What am I doing wrong?

public class SampleInputModel
{
    [VectorType(3)]
    public float SimpleVector { get; set; }

    [ColumnName("PredictedLabel")]
    public uint PredictedClusterId;

    [ColumnName("Score")]
    public float[] Distances;
}

   [Fact]
    public void Sample()
    {
        var mlContext = new MLContext(seed: 1);

        var random = new Random().NextDoubleSequence();
        var dummyData = new SampleInputModel[100];
        for (int i = 0; i < 100; i++)
        {
            dummyData[i] = new SampleInputModel { SimpleVector = new float[] { (float)random.ElementAt(i), (float)random.ElementAt(i), (float)random.ElementAt(i) } };
        }
        var trainingData = mlContext.Data.LoadFromEnumerable<SampleInputModel>(dummyData.Take(50));
        var pipeline = mlContext.Transforms.Concatenate("Features", "SimpleVector");

        pipeline.Append(mlContext.Clustering.Trainers.KMeans("Features", numberOfClusters: 3));
        var trainedModel = pipeline.Fit(trainingData);

        var testData = mlContext.Data.LoadFromEnumerable<SampleInputModel>(dummyData.TakeLast(50));
        var predictions = trainedModel.Transform(testData);
        var metrics = mlContext.Clustering.Evaluate(predictions, scoreColumnName: "Score", featureColumnName: "Features");
    }

Solution

  • I solved it!

    Seems like KMeans models doesn't like concatination of features (like regression/classification models do).

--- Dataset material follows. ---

"contact_atoms_over_3.6_angstrom_from_the_semiconductors": 57, "structure_from_the_learned_potential": {"lattice_angstrom": [[4.015, 4.015, 0.0], [-12.044, 8.029, 0.0], [-4.267, 4.907, 39.563]], "species": ["Zr", "Zr", "Zr", "Zr", "Zr", "Zr", "Zr", "Zr", "Zr", "N", "N", "N", "N", "N", "N", "N", "N", "N", "Zr", "Zr", "Zr", "Zr", "Zr", "Zr", "Zr", "As", "As", "As", "As", "As", "As", "Al", "Al", "Al", "Al", "Al", "As", "As", "As", "As", "As", "Ga", "Ga", "Ga", "Ga", "Ga", "As", "As", "As", "As", "As", "Al", "Al", "Al", "Al", "Al", "As", "As", "As", "As", "As", "Ga", "Ga", "Ga", "Ga", "Ga", "As", "As", "As", "As", "As", "Al", "Al", "Al", "Al", "Al", "As", "As", "As", "As", "As", "Ga", "Ga", "Ga", "Ga", "Ga", "As", "As", "As", "As", "As", "Al", "Al", "Al", "Al", "Al", "As", "As", "As", "As", "As", "Ga", "Ga", "Ga", "Ga", "Ga", "As", "As", "As", "As", "As", "Al", "Al", "Al", "Al", "Al", "N", "N", "N", "N", "N", "N", "N", "N", "N", "Zr", "Zr", "Zr", "Zr", "Zr", "Zr", "Zr", "Zr", "Zr", "N", "N", "N", "N", "N", "N", "N", "N", "N", "Zr", "Zr", "Zr", "Zr", "Zr", "Zr", "Zr", "Zr", "Zr", "N", "N", "N", "N", "N", "N", "N", "N", "N", "Zr", "Zr", "Zr", "Zr", "Zr", "Zr", "Zr", "Zr", "Zr", "N", "N", "N", "N", "N", "N", "N", "N", "N"], "cartesian_positions_angstrom": [[-2.872, 8.41, -16.202], [-3.813, 5.334, -16.144], [-1.656, 2.97, -16.049], [-9.277, 6.527, -16.053], [-0.758, 6.111, -16.067], [-6.11, 7.451, -16.066], [-8.374, 9.665, -15.992], [1.456, 3.888, -15.961], [0.556, 0.758, -15.94], [-5.112, 3.975, -15.091], [-4.224, 7.13, -15.031], [-7.439, 6.078, -14.87], [-2.148, 4.784, -14.807], [-6.463, 9.141, -14.689], [-9.658, 8.264, -14.66], [3.257, 3.444, -14.587], [0.115, 2.611, -14.591], [0.96, 5.805, -14.595], [-3.728, 3.751, -13.55], [-7.776, 7.75, -13.434], [-4.223, 8.485, -13.492], [-6.941, 10.862, -13.373], [-0.475, 4.47, -13.412], [-1.302, 1.305, -13.37], [1.948, 2.062, -13.345], [-2.149, 6.826, -12.202], [-5.808, 5.214, -12.165], [-6.018, 8.434, -11.432], [-2.061, 3.595, -11.39], [-9.748, 8.166, -11.346], [1.678, 3.91, -11.337], [-2.013, 5.747, -10.035], [-5.996, 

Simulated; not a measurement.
{"formula": "C9H6FNO3S", "space_group": "P-1", "property": "orbital make-up of the electronic states", "method": {"name": "r²SCAN+rVV10, with Löwdin's projections of the states", "program": "our DFT code", "known_error": "In our tests on 61 crystals, our DFT code and VASP agreed within 0.05 eV on a centre and 1 point on a share nine times in ten, but another choice of orbitals often changes a share by 10 to 60% of itself, and typically moves a centre by 0.1 eV, or by 0.3 for an early metal's d and 0.7 for a metal's p."}, "notes": ["Our DFT code projects the states on free atoms' orbitals, made orthogonal by Löwdin's method, and our own script averages over energy, so counts and shares are approximate.", "A shell's centre is the mean energy of the middle 80% of its filled states, over all its element's atoms, and its marks are the means around their 10% and 90% points. Its count includes its share of the bonds, so a formally empty shell has one too.", "Energies are from the valence-band top, and states are counted down to −12 eV. A shell may have gaps between its marks, so its centre is a mean and needn't be a level. Weight in a distant band can pull a mark far out, and the centre too.", "The shares of the highest filled and the lowest empty state are means over any states that are degenerate with them. Those within 0.3 eV can differ, since a flatter band nearby can outweigh that state.", "The rest of the states lies in shells that aren't named, such as most elements' outer s, or in no orbital, as between the atoms.", "The remaining notes are on the crystal's structure and ground state.", "In a crystal of molecules, the gap in r²SCAN+rVV10 was typically 35 to 45% narrower than by G₀W₀ in our tests."], "caution": "Some of these results are doubtful; see the notes after them.", "structure": {"cell": {"a": 5.508, "b": 7.437, "c": 11.375, "alpha": 72, "beta": 76.8, "gamma": 86.61}, "sites": [["C", "2i", 0.0536, 0.2794, 0.2341], ["C", "2i", 0.0668, 0.2384, 0.4675], ["C", "2i", 0.1006, 0.1673, 0.685], ["C", "2i", 0.1348, 0.7578, 0.2848], ["C", "2i", 0.1704, 0.6884, 0.5017], ["C", "2i", 0.1736, 0.2361, 0.3381], ["C", "2i", 0.2011, 0.1654, 0.5621], ["C", "2i", 0.2351, 0.2482, 0.1406], ["C", "2i", 0.2695, 0.686, 0.3785], ["H", "2i", 0.1368, 0.6806, 0.7685], ["H", "2i", 0.2145, 0.7571, 0.1887], ["H", "2i", 0.2054, 0.1071, 0.7577], ["H", "2i", 0.2772, 0.6327, 0.574], ["H", "2i", 0.3827, 0.1046, 0.54], ["H", "2i", 0.4529, 0.6281, 0.355], ["O", "2i", 0.2588, 0.0709, 0.9729], ["O", "2i", 0.3871, 0.4082, 0.8957], ["O", "2i", 0.4476, 0.1922, 0.1787], ["N", "2i", 0.4073, 0.1863, 0.3052], ["S", "2i", 0.2373, 0.2553, 0.9856], ["F", "2i", 0.0416, 0.6843, 0.0112]], "relaxed_in": "r²SCAN+rVV10", "starting_structure": "a measured one from the Crystallography Open Database"}, "values": {"filled_shells": {"C 2p": {"electrons_per_atom": 2.8, "centre_eV": -4.41, "lower_mark_eV": -9.2, "upper_mark_eV": -0.7}, "H 1s": {"electrons_per_atom": 0.7, "centre_eV": -5.5, "lower_mark_eV": -9.4, "upper_mark_eV": -2.6}, "O 2p": {"electrons_per_atom": 4.5, "centre_eV": -4.7, "lower_mark_eV": -8.4, "upper_mark_eV": -2.5}, "N 2p": {"electrons_per_atom": 3.2, "centre_eV": -3.52, "lower_mark_eV": -9.3, "upper_mark_eV": -1.0}, "S 3p": {"electrons_per_atom": 1.3, "centre_eV": -7.9, "lower_mark_eV": -10.3, "upper_mark_eV": -4.4}, "F 2p": {"electrons_per_atom": 5.2, "centre_eV": -6.7, "lower_mark_eV": -9.9, "upper_mark_eV": -4.6}}, "shares_within_0.3_eV_of_the_valence_band_top_percent": {"C 2p": 89, "N 2p": 7, "O 2p": 3}, "shares_within_0.3_eV_of_the_conduction_band_bottom_percent": {"C 2p": 52, "N 2p": 24, "O 2p": 16, "S 3p": 2, "the rest": 5}, "shares_of_the_highest_filled_state_percent": {"C 2p": 91, "N 2p": 7, "O 2p": 1}, "shares_of_the_lowest_empty_state_percent": {"C 2p": 51, "N 2p": 25, "O 2p": 16, "S 3p": 2, "the rest": 5}}, "ground_state": {"method": "r²SCAN+rVV10", "program": "our DFT code", "energy_above_hull_meV_per_atom": 385, "magnetic_order": "none"}, "notes_on_the_results": {"notes": ["What a shell has below the lowest energy that is counted, as in the 2s bands of N, O and F, is left out, so its count can be short. That limit may run through a band here, so the marks and centres of S 3p may depend on it.", "The remaining notes are on the crystal's structure and ground state.", "Its volume ends 11% smaller and its cell's b ends 7% shorter than in the measured structure from which it began. The calculation leaves out thermal and zero-point expansion."]}, "run_times": {"this_property": ["Our DFT code, r²SCAN+rVV10 single point with density of states (42 atoms, 60 k-points, 528-point k-mesh for the density of states): 97 s on 16 vCPUs (AMD EPYC)."]}}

    Suppying the feature vector explicitly works fine:

        [Fact]
        public void Sample()
        {
            var mlContext = new MLContext(seed: 1);
    
            var random = new Random().NextDoubleSequence();
            var dummyData = new SampleInputModel[100];
            for (int i = 0; i < 100; i++)
            {
                dummyData[i] = new SampleInputModel { SimpleVector = new float[] { (float)random.ElementAt(i), (float)random.ElementAt(i), (float)random.ElementAt(i) } };
            }
            var trainingData = mlContext.Data.LoadFromEnumerable<SampleInputModel>(dummyData.Take(50));
            var pipeline = mlContext.Clustering.Trainers.KMeans("SimpleVector", numberOfClusters: 3);
            var trainedModel = pipeline.Fit(trainingData);
    
            var testData = mlContext.Data.LoadFromEnumerable<SampleInputModel>(dummyData.TakeLast(50));
            var predictions = trainedModel.Transform(testData);
    
            var metrics = mlContext.Clustering.Evaluate(predictions, null, "Score", "SimpleVector");
        }